Digital skills, the great mismatch slowing down the Italian transformation
Anitec-Assinform and Talents Venture report highlights a gap between demand for digital skills and supply in the Italian market
What will the data ethics analyst ever do? What about the container infrastructure engineer or the performance data analyst? Beyond the fact that they are generically analysts or engineers, it is difficult to say what these professions consist of. Yet these are three new skills that are in demand on the labour market, with particularly delicate characteristics: the first focuses on the management of ethical risks linked to the use of artificial intelligence, the second relates to the supervision and use of virtualised infrastructures, of the 'digital twins' kind, and the last deals with the improvement of business processes.

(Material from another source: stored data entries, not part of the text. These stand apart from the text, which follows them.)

DFT results

Compound  Space group  Case  Functional  Remark  Result  experiment
NpI3  P63/m  -  PBEsol  not the ground state  mean atomic volume 35.8 A^3/atom  -
TaOF2  P4/mmm, No. 123  -  r²SCAN  -  formation energy from the elements -2.97 eV per atom  -
W4VSi3  I4/mcm, No. 140  -  OFR2  -  mean density of states in a window of roughly ±0.4 eV centred on EF 0.538 states/eV per atom  -
ordered Cs0.5Rb1.5PtSb2  Amm2, No. 38  -  TASK  -  calculated band gap 1.27 eV  -
titanium tritelluride  P4/mmm, No. 123  lattice parameters set to SnTe3 values  PBEsol+DMFT  -  largest long-lived d-shell local moment in the paramagnetic state 1.947 μB; largest equal-time local magnetic moment of any d shell 2.126 μB  -
Al3Ni2U  P6/mmm, No. 191  -  HISS  not the ground state  calculated band gap 0.00 eV  band gap 0 eV (a metal, no gap)
Ru7Rh2Ni  P3m1  -1.5% biaxial strain in the (0001) plane  HSE06  -  calculated band gap 0.00 eV  -
ordered PtS0.6Se1.2Te0.2  P3m1, No. 156  -  HSE06  doubtful: it includes the strain energy of another functional's geometry  formation energy from the elements -0.41 eV per atom  -
ordered Zr0.25Ti0.75Si0.75Ge0.25  Pm, No. 6  -  PET-MAD-S 1.6 (machine-learned potential)  -  mean atomic volume 15.9 A^3/atom  -
WPtS4  P-3m1  -  PBEsol  -  mean density of states in a window of roughly ±0.2 eV centred on EF 0.193 states/eV per atom  -
Al2Ag3PdZr2  P3m1, No. 156  -  r²SCAN  -  mean density of states in a window of roughly ±0.2 eV centred on EF 0.468 states/eV per atom  -
Ag8Ni  I4/mmm, No. 139  -  PBEsol  -  wavenumber of the lowest-lying optical phonon at the Brillouin zone centre (negative if imaginary) 89.31 cm^-1; spectral reflectance at 589 nm 81.70 %; optical constant n at 589 nm 0.949; optical extinction coefficient at a wavelength of 589 nm 4.116; optical extinction coefficient at a wavelength of 193 nm 1.417  -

These are just three examples of the skills required within the new 4.0 or 5.0 companies. The digital transformation is accelerating, but human capital is struggling to keep up: putting its finger on the sore spot is the report prepared by Anitec-Assinform and Talents Venture for 2025. 'The Italy of New Skills: innovation, work and the future' - this is the title - returns to highlight, data in hand, how the demand for professionals in the ICT sector by the business world is growing much faster than their actual availability. This is nothing new, but the technological acceleration puts the Italian economy, and the industrial sector in particular, in front of a crucial challenge: to acquire, retain and train those advanced digital skills without which the country's competitiveness cannot be sustained in the coming years.
The report is based on the census of advertisements on Linkedin in the ICT area, which exceeded 136,000 during 2024, growing by almost another 90,000 in the first nine months of 2025, confirming a rapidly expanding demand. On the contrary, the supply of university graduates and graduates with appropriate technological skills remains low, not only in quantitative terms but also in qualitative terms: those entering the labour market often do not possess the digital skills that companies really require. And it is precisely this divergence that defines the skills mismatch, which has become one of the main factors holding back growth.
The New Skills
Italian companies are increasingly demanding figures capable of working on emerging technologies. It is true that the three skills most in demand are somewhat 'traditional' in the digital sphere: software developer, It project manager and software engineer. But what emerges is the need for human capital capable of moving in complex digital ecosystems, managing data and platforms, and contributing to the design and governance of innovative solutions.
The push of artificial intelligence is thus beginning to be seen, with a focus on developments in generative AI: prompt engineering thus breaks into the top ten fastest-growing skills, with a 112% jump in open positions. In the contiguous field of data, skills related to data science, data engineering and analytics become crucial.